Weakly Supervised Anomaly Detection: A Comprehensive Survey

Anomaly detection (AD) is a critical aspect of machine learning that finds extensive applications in areas such as healthcare, finance, and security. The primary objective of AD is to identify outliers or deviant samples within a dataset that do not fit the general distribution. However, the process of obtaining complete and precise labels for AD is frequently hindered by the high cost and complexity of data annotation, leading to the broader concept of weakly supervised anomaly detection (WSAD). WSAD attempts to tackle AD challenges using incomplete, inexact, and inaccurate supervision. This paper offers the first exhaustive survey of WSAD methodologies, categorizing them into three weak supervision settings across four data modalities—tabular, graph, time-series, and image/video data.

Key Concepts and Categorization

This survey positions WSAD within the broader context of weakly supervised learning (WSL), introducing three distinct categories:

  1. Incomplete Supervision: This occurs when only a subset of input data is labeled. Common in many AD scenarios, this approach leverages strategies like anomaly feature representation, anomaly score learning, and label propagation on graphs to maximize available limited label information.
  2. Inexact Supervision: In this context, the labels provided are not as specific as needed for effective detection—often the labels are available at a group level rather than an individual instance level. Inexact supervision primarily employs multi-instance learning (MIL) techniques to address these label granularity challenges, especially in video data.
  3. Inaccurate Supervision: This deals with scenarios where labels contain noise and inaccuracies. It utilizes methods like ensemble learning to aggregate insights from multiple noisy label sources or utilizes denoising networks to filter out label noise.

Methodological Insights

Incomplete supervision is addressed using a variety of techniques:

  • Anomaly Feature Representation Learning: Methods such as DeepSAD adapt unsupervised models to better leverage partial labels. They consider not only feature representation but the spatial distribution of anomalies.
  • Anomaly Score Learning: These methods focus on directly estimating anomaly scores from data to enhance detection accuracy under limited supervision.
  • Label Propagation in Graphs: Graph-based methods use label propagation strategies to exploit the inherent structure within the data.

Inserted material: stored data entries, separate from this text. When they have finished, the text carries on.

Relaxed structures: Sn2As2Se5

In Sn2As2Se5, one Sn atom in 8 was replaced by Al, Cu or Ga. All runs used one cell of 36 atoms, in which the atoms and the lattice relaxed.

Al substituting for Sn in Sn2As2Se5 (P-3m1), 1 in 8, relaxed in r2SCAN+rVV10:
{"group": "P3m1", "cell": {"a": 7.954, "c": 16.052}, "sites": [["Al", "1a", 0, 0, 0.1143], ["As", "1c", "2/3", "1/3", 0.3398], ["As", "1c", "2/3", "1/3", 0.6581], ["As", "3d", 0.162, 0.3239, 0.3248], ["As", "3d", 0.1673, 0.3347, 0.6706], ["Se", "1a", 0, 0, 0.4112], ["Se", "1a", 0, 0, 0.776], ["Se", "1b", "1/3", "2/3", 0.2237], ["Se", "1b", "1/3", "2/3", 0.5878], ["Se", "1c", "2/3", "1/3", 0.9999], ["Se", "3d", 0.0053, 0.5026, 0.7787], ["Se", "3d", 0.1524, 0.3048, 0.014], ["Se", "3d", 0.3011, 0.1506, 0.2141], ["Se", "3d", 0.3353, 0.1676, 0.5855], ["Se", "3d", 0.5034, 0.0067, 0.4099], ["Sn", "1b", "1/3", "2/3", 0.8783], ["Sn", "3d", 0.0014, 0.5007, 0.1157], ["Sn", "3d", 0.33, 0.165, 0.8904]]}

Al substituting for Sn in Sn2As2Se5 (P-3m1), 1 in 8, relaxed in rVV10:
{"group": "P3m1", "cell": {"a": 8.147, "c": 16.098}, "sites": [["Al", "1a", 0, 0, 0.1171], ["As", "1c", "2/3", "1/3", 0.3433], ["As", "1c", "2/3", "1/3", 0.6559], ["As", "3d", 0.1624, 0.3249, 0.3306], ["As", "3d", 0.167, 0.334, 0.6641], ["Se", "1a", 0, 0, 0.419], ["Se", "1a", 0, 0, 0.772], ["Se", "1b", "1/3", "2/3", 0.228], ["Se", "1b", "1/3", "2/3", 0.5797], ["Se", "1c", "2/3", "1/3", 0.9998], ["Se", "3d", 0.0061, 0.503, 0.7756], ["Se", "3d", 0.1517, 0.3034, 0.0142], ["Se", "3d", 0.3003, 0.1502, 0.2178], ["Se", "3d", 0.3353, 0.1677, 0.5791], ["Se", "3d", 0.5033, 0.0067, 0.4167], ["Sn", "1b", "1/3", "2/3", 0.8792], ["Sn", "3d", 0.0015, 0.5007, 0.1163], ["Sn", "3d", 0.3309, 0.1654, 0.8877]]}

Cu substituting for Sn in Sn2As2Se5 (P-3m1), 1 in 8, relaxed in r2SCAN+rVV10:
{"group": "P3m1", "cell": {"a": 7.864, "c": 16.26}, "sites": [["As", "1c", "2/3", "1/3", 0.3349], ["As", "1c", "2/3", "1/3", 0.6912], ["As", "3d", 0.1611, 0.3222, 0.6585], ["As", "3d", 0.1639, 0.3278, 0.3257], ["Cu", "1a", 0, 0, 0.1619], ["Se", "1a", 0, 0, 0.4102], ["Se", "1a", 0, 0, 0.772], ["Se", "1b", "1/3", "2/3", 0.2212], ["Se", "1b", "1/3", "2/3", 0.5776], ["Se", "1c", "2/3", "1/3", 0.9978], ["Se", "3d", 0.1635, 0.327, 0.0037], ["Se", "3d", 0.3225, 0.1612, 0.2186], ["Se", "3d", 0.3249, 0.1624, 0.5828], ["Se", "3d", 0.5036, 0.0072, 0.7773], ["Se", "3d", 0.5039, 0.0079, 0.4118], ["Sn", "1b", "1/3", "2/3", 0.908], ["Sn", "3d", 0.3292, 0.1646, 0.8838], ["Sn", "3d", 0.5007, 0.0014, 0.1128]]}

Cu substituting for Sn in Sn2As2Se5 (P-3m1), 1 in 8, relaxed in rVV10:
{"group": "P3m1", "cell": {"a": 8.063, "c": 16.318}, "sites": [["As", "1c", "2/3", "1/3", 0.339], ["As", "1c", "2/3", "1/3", 0.6826], ["As", "3d", 0.1624, 0.3247, 0.655], ["As", "3d", 0.165, 0.33, 0.3324], ["Cu", "1a", 0, 0, 0.1685], ["Se", "1a", 0, 0, 0.4177], ["Se", "1a", 0, 0, 0.7686], ["Se", "1b", "1/3", "2/3", 0.226], ["Se", "1b", "1/3", "2/3", 0.5722], ["Se", "1c", "2/3", "1/3", 0.9982], ["Se", "3d", 0.1629, 0.3257, 0.002], ["Se", "3d", 0.3239, 0.1619, 0.2221], ["Se", "3d", 0.3276, 0.1638, 0.5769], ["Se", "3d", 0.5027, 0.0053, 0.4186], ["Se", "3d", 0.5027, 0.0054, 0.7718], ["Sn", "1b", "1/3", "2/3", 0.9046], ["Sn", "3d", 0.3302, 0.1651, 0.8821], ["Sn", "3d", 0.5001, 0.0001, 0.1134]]}

Ga substituting for Sn in Sn2As2Se5 (P-3m1), 1 in 8, relaxed in r2SCAN+rVV10:
{"group": "P3m1", "cell": {"a": 7.87, "c": 16.269}, "sites": [["As", "1c", "2/3", "1/3", 0.3082], ["As", "1c", "2/3", "1/3", 0.6646], ["As", "3d", 0.1679, 0.3358, 0.67], ["As", "3d", 0.1717, 0.3434, 0.3394], ["Ga", "1a", 0, 0, 0.102], ["Se", "1a", 0, 0, 0.4196], ["Se", "1a", 0, 0, 0.7757], ["Se", "1b", "1/3", "2/3", 0.2257], ["Se", "1b", "1/3", "2/3", 0.5867], ["Se", "1c", "2/3", "1/3", 0.9995], ["Se", "3d", 0.0017, 0.5009, 0.7756], ["Se", "3d", 0.0064, 0.5032, 0.415], ["Se", "3d", 0.1631, 0.3262, 0.0004], ["Se", "3d", 0.3358, 0.1679, 0.2212], ["Se", "3d", 0.3361, 0.168, 0.5848], ["Sn", "1b", "1/3", "2/3", 0.8854], ["Sn", "3d", 0.0013, 0.5007, 0.117], ["Sn", "3d", 0.3326, 0.1663, 0.8875]]}

Ga substituting for Sn in Sn2As2Se5 (P-3m1), 1 in 8, relaxed in rVV10:
{"group": "P3m1", "cell": {"a": 8.074, "c": 16.299}, "sites": [["As", "1c", "2/3", "1/3", 0.3209], ["As", "1c", "2/3", "1/3", 0.6694], ["As", "3d", 0.1659, 0.3318, 0.6607], ["As", "3d", 0.1701, 0.3401, 0.342], ["Ga", "1a", 0, 0, 0.1146], ["Se", "1a", 0, 0, 0.4248], ["Se", "1a", 0, 0, 0.7703], ["Se", "1b", "1/3", "2/3", 0.2293], ["Se", "1b", "1/3", "2/3", 0.5768], ["Se", "1c", "2/3", "1/3", 0.9994], ["Se", "3d", 0.0035, 0.5017, 0.4217], ["Se", "3d", 0.1643, 0.3286, 0.9999], ["Se", "3d", 0.333, 0.1665, 0.5776], ["Se", "3d", 0.3361, 0.1681, 0.2269], ["Se", "3d", 0.5006, 0.0011, 0.7709], ["Sn", "1b", "1/3", "2/3", 0.8937], ["Sn", "3d", 0.3328, 0.1664, 0.8834], ["Sn", "3d", 0.5001, 0.0001, 0.1172]]}
As 7.328 -9.186 3.815
As 5.96 -4.131 3.8
As 1.911 -6.194 3.949
As 8.924 -12.637 3.975
As 12.658 -11.572 4.013
As 3.411 -9.868 3.964
As 11.458 -7.168 3.979
As 0.835 -1.755 3.998
As 9.826 -3.55 4.11
As 4.667 -0.573 4.208
Ca 6.748 -6.631 4.799
Si 2.705 -8.002 5.235
Si 0.003 -13.371 5.346
Si 8.079 -10.822 5.275
Mg 12.032 -9.373 5.293
Si 10.687 -5.389 5.325
Mg 1.387 -4.007 5.273
Si 5.359 -2.508 5.345
Mg 9.413 -1.332 5.459
Mg 3.981 -11.876 5.557
As 0.88 -8.77 6.488
As 4.541 -7.291 6.512
As 12.538 -4.58 6.524
As 9.811 -9.868 6.568
As 8.891 -6.103 6.641
As 3.585 -3.484 6.59
As 6.301 -11.452 6.708
As 7.185 -1.899 6.7
As 1.74 -12.63 6.798
As 11.647 -0.737 6.789
Mg 10.598 -11.925 7.893
Si 1.321 -10.554 7.914
Mg 13.307 -6.734 7.852
Si 4.053 -5.432 7.882
Mg 2.782 -1.446 7.934
Si 6.725 -13.38 7.998
Mg 5.398 -9.316 7.951
Si 9.332 -7.99 7.969
Mg 7.985 -4.041 7.984
Si 12.042 -2.781 7.951
As 12.657 -10.713 9.019
As 2.137 -6.123 9.08
As 3.265 -10.248 9.231
As 0.676 -2.59 9.173
As 8.638 -12.896 9.305
As 7.463 -8.489 9.337
As 11.193 -7.384 9.306
As 5.878 -4.899 9.316
As 10.119 -3.169 9.258
As 4.805 -0.506 9.273
Ca 0.036 -13.265 9.49
Si 3.959 -12.104 10.533
Si 1.435 -4.386 10.505

One interstitial Si atom (As40Ca2Mg18Si21, charge +4), loosely relaxed in r2SCAN:
81
Lattice="0 0 10.564 0 -13.3916 0 13.3916 0 0" pbc="T T T"
Si 12.039 -9.238 0.029
Mg 8.059 -10.713 0.062
Mg 2.817 -8.208 0.128
Si 6.732 -6.748 0.095
Mg 10.658 -5.332 0.096
Mg 5.345 -2.689 0.081
Si 9.378 -1.335 0.065
As 2.176 -12.818 1.251
As 5.834 -11.349 1.287
As 10.307 -10.205 1.304
As 0.504 -8.533 1.348
As 12.905 -4.685 1.304
As 3.049 -3.132 1.266
As 11.205 -0.614 1.329
As 7.534 -2.111 1.36
As 5.009 -7.518 1.527
As 8.502 -6.031 1.516
Mg 3.623 -5.443 2.135
Si 10.778 -12.096 2.646
Mg 1.295 -10.744 2.604
Si 13.36 -6.593 2.557
Si 8.119 -3.991 2.602
Mg 6.733 -13.36 2.713
Si 5.4 -9.538 2.707
Mg 9.507 -8.24 2.713
Mg 12.061 -2.63 2.736
Si 2.637 -1.252 2.681
As 5.705 -4.009 3.616
As 8.905 -12.638 3.971
As 12.642 -11.584 3.994
As 3.404 -9.843 3.956
As 7.342 -9.203 3.955
As 11.599 -7.177 3.985
As 9.912 -3.582 4.031
As 4.509 -0.638 4.02
As 0.784 -1.778 4.075
As 1.91 -6.066 4.218
Ca 6.943 -6.529 4.343
Si 4.129 -5.256 5.023
Si 8.139 -10.883 5.326
Mg 12.095 -9.406 5.326
Si 2.648 -8.07 5.299
Si 10.653 -5.446 5.284
Si 5.426 -2.358 5.29
Si 13.367 -13.356 5.354
Mg 3.958 -11.92 5.435
Mg 9.473 -1.342 5.36
Mg 1.18 -3.735 5.745
As 4.561 -7.142 6.467
As 8.816 -6.198 6.525
As 6.291 -11.569 6.609
As 9.873 -9.933 6.618
As 12.378 -4.669 6.638
As 3.734 -3.555 6.613
As 7.255 -1.914 6.649
As 1.738 -12.535 6.695
As 0.873 -8.724 6.653
As 11.601 -0.725 6.76
Mg 5.537 -9.458 7.889
Si 9.348 -8.027 7.926
Mg 8.081 -4.088 7.904
Si 11.958 -2.751 7.914
Mg 2.724 -1.192 7.886
Mg 10.697 -11.959 8.023
Si 1.348 -10.596 7.976
Mg 13.386 -6.676 8.047
Si 6.748 -0.024 7.98
Si 4.109 -5.42 8.151
As 0.747 -2.617 8.785
As 12.819 -10.945 9.247
As 3.35 -10.246 9.187
As 4.828 -0.541 9.244
As 8.61 -12.926 9.322
As 7.478 -8.516 9.299
As 11.214 -7.458 9.286
As 10.104 -3.158 9.314
As 2.211 -5.985 9.413
As 6.019 -4.898 9.376
Ca 13.377 -0.174 10.058
Si 4.03 -12.103 10.542
Si 1.349 -4.058 10.509

One interstitial Si atom (As40Ca2Mg18Si21, charge +3, atomic moments summing to 0.5 μB), loosely relaxed in r2SCAN:
81
Lattice="0 0 10.564 0 -13.3916 0 13.3916 0 0" pbc="T T T"
Mg 8.063 -10.699 0.049
Si 12.043 -9.263 0.007
Si 1.339 -4.102 0.014
Si 9.371 -1.336 0.027
Mg 2.763 -8.147 0.139
Si 6.72 -6.724 0.101
Mg 10.663 -5.318 0.098
Mg 5.343 -2.667 0.05
As 2.217 -12.785 1.283
As 5.832 -11.324 1.265
As 10.308 -10.223 1.287
As 0.47 -8.573 1.346
As 3.089 -3.156 1.272
As 7.542 -2.098 1.324
As 12.901 -4.763 1.352
As 11.154 -0.628 1.357
As 4.971 -7.488 1.494
As 8.488 -5.989 1.512
Mg 3.819 -5.333 2.376
Mg 1.308 -10.725 2.633
Mg 9.483 -8.222 2.637
Si 13.329 -6.682 2.637
Si 8.151 -3.942 2.621
Mg 6.745 -13.351 2.676
Si 10.757 -12.099 2.662
Si 5.382 -9.503 2.671
Mg 12.083 -2.66 2.703
Si 2.647 -1.264 2.651
As 5.886 -4.048 3.728
As 7.351 -9.22 3.879
As 8.889 -12.643 3.998
As 12.637 -11.593 3.997
As 3.423 -9.843 3.957
As 11.485 -7.218 3.992
As 1.879 -6.148 4.014
As 9.973 -3.573 4.038
As 0.792 -1.775 4.033
As 4.526 -0.658 3.977
Ca 7.035 -6.568 4.452
Si 4.248 -5.258 5.114
Si 2.634 -8.04 5.244
Si 13.384 -13.37 5.345
Si 8.108 -10.861 5.316
Mg 12.06 -9.415 5.327
Si 10.694 -5.436 5.309
Si 5.402 -2.363 5.297
Mg 3.968 -11.945 5.401
Mg 1.233 -3.921 5.427
Mg 9.476 -1.364 5.37
As 4.534 -7.183 6.526
As 6.266 -11.538 6.614
As 9.841 -9.935 6.622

For inexact supervision, most current research focuses on video anomaly detection using MIL frameworks, leveraging coarse-grained video labels to infer finer-level anomalies.

In dealing with inaccurate supervision, ensemble approaches such as ADMoE effectively integrate multiple noisy supervision signals using a shared model structure, tailored for high scalability and specialization of anomaly detection tasks.

Implications and Future Directions

The research indicates a massive potential for expanded application in areas inadequately covered, particularly in leveraging inexact supervision for data modalities such as graphs and time-series. Furthermore, addressing the challenges of hybrid labeling scenarios that involve multiple weak supervision categories concurrently remains underexplored. Future work should focus on the interplay and potential integration of these weak supervision types, potentially leading to more robust and flexible AD systems. Moreover, continual improvement in the application of semi-supervised, SSL, and meta-learning paradigms could lead to the next wave of advancements in WSAD.

Ultimately, this survey underlines the diversity of approaches within WSAD, while spotlighting areas ripe for exploration in expanding the efficacy and applicability of AD across multiple real-world challenges. The contribution of this survey is further consolidated by the release of source code and a collection of existing WSAD methods, acting as a catalyst for future development and research in this evolving field.